"Moral Hazard" means that people with more insurance use more health care than people with less insurance. The term moral hazard came from the idea that an insured person knows that insurance will pay for losses and becomes careless. The classic example was a driver who becomes reckless after getting car insurance. Such behavior was viewed as irresponsible, so "moral" was included in the term moral hazard.
However, moral hazard can be viewed as plain old economics instead of morality. An insured person pays less for additional services. In the extreme, complete insurance coverage makes additional health care services look free. Thus, we should not be surprised when insured people use more health care services. Although insured people do not pay for additional services at the time that they receive them, someone pays for them when insurance premiums go up. In the long run, everyone in the insurance pool pays part of the cost when one person gets additional services.

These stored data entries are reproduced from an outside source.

We ran r2SCAN+SOC on a (100)-oriented surface of Hf2PdSi2 (space group #71) (d_slab = 7.6 Å) and found that its density of states within about 0.2 eV of the Fermi level is 0.756 states/eV per atom.
When a (110)-oriented surface of Hf6N5 (space group #12) (d_slab = 9.1 Å) is calculated with SOGGA, the density of states within about 0.2 eV of the Fermi level is 0.434 states/eV per atom.
When Ni4Zn (space group #166) is calculated with HSE (remark: doubtful: the cells may be in different spin or electronic states, so their differences needn't come from the stated change), the density of states within about 0.2 eV of the Fermi level is 0.339 states/eV per atom, the spin polarisation near the Fermi level is -37.60 % and the largest spin moment on one atom is 1.105 μB.
When ZrSeTe (space group #12) is calculated with rev-vdW-DF2, the density of states within about 0.2 eV of the Fermi level is 0.175 states/eV per atom.
When a (100)-oriented surface of BaPt2Al2 (space group #129) (d_slab = 8.9 Å) is calculated with MS1 (remark: doubtful), the density of states within about 0.2 eV of the Fermi level is 0.429 states/eV per atom.
When Ca2Ir2InSn3 (space group Cm) is calculated with r2SCAN+D3(BJ)-ATM, the density of states within about 0.2 eV of the Fermi level is 0.365 states/eV per atom.
When a (11-20)-oriented surface of Ti2InN (space group #160) (d_slab = 9.1 Å) is calculated with r²SCAN, the density of states within about 0.2 eV of the Fermi level is 0.573 states/eV per atom.
We ran vdW-DF2 on a film, in (110) orientation, of TiRh8 (approximately 11 Å thick, {100} in cubic notation, with ruthenium replacing the outermost rhodium) and found that its density of states within about 0.2 eV of the Fermi level is 1.374 states/eV per atom.
We ran vdW-DF2 on MnFeSi2 (space group #4) and found that its density of states within about 0.2 eV of the Fermi level is 0.678 states/eV per atom, its spin polarisation near the Fermi level is -44.49 % and its largest spin moment on one atom is 0.740 μB.
In the lab, CrN (Fm-3m) shows an ordered moment of 2.4 μB (for Cr, in the orthorhombic phase below the Néel point, by neutron diffraction). We ran HSE on B1 CrN (remark: not the ground state) and found that its density of states within about 0.2 eV of the Fermi level is 0.098 states/eV per atom, its spin polarisation near the Fermi level is 77.56 % and its largest spin moment on one atom is 2.832 μB.
When a (100)-oriented surface of CoZnSn (space group #40) (d_slab = 10.3 Å) is calculated with r2SCAN+rVV10, the density of states within about 0.2 eV of the Fermi level is 0.607 states/eV per atom.
When a (10-11)-oriented surface of Cu7Al6 (space group #166) (d_slab = 8.3 Å) is calculated with GGA-PBEsol, the density of states within about 0.2 eV of the Fermi level is 0.341 states/eV per atom.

Have you ever been on the way to a restaurant with a group of people and had someone (probably a heavy drinker or eater) suggest that you all "split the bill evenly"? If so, what happened? Did everyone order more? Unless friendships or dirty looks hold people back, the group will probably spend more with a check split evenly than it would with separate checks. People in the group will order things that are not really worth the money because they don't pay all of it. Who wants to order a cheap meal while others order expensive meals and drinks? Moral hazard causes excess consumption and a higher bill for everyone. The same thing happens with health insurance. Insured people use health care services with costs greater than benefits. For this reason, most insurance policies limit moral hazard in some way.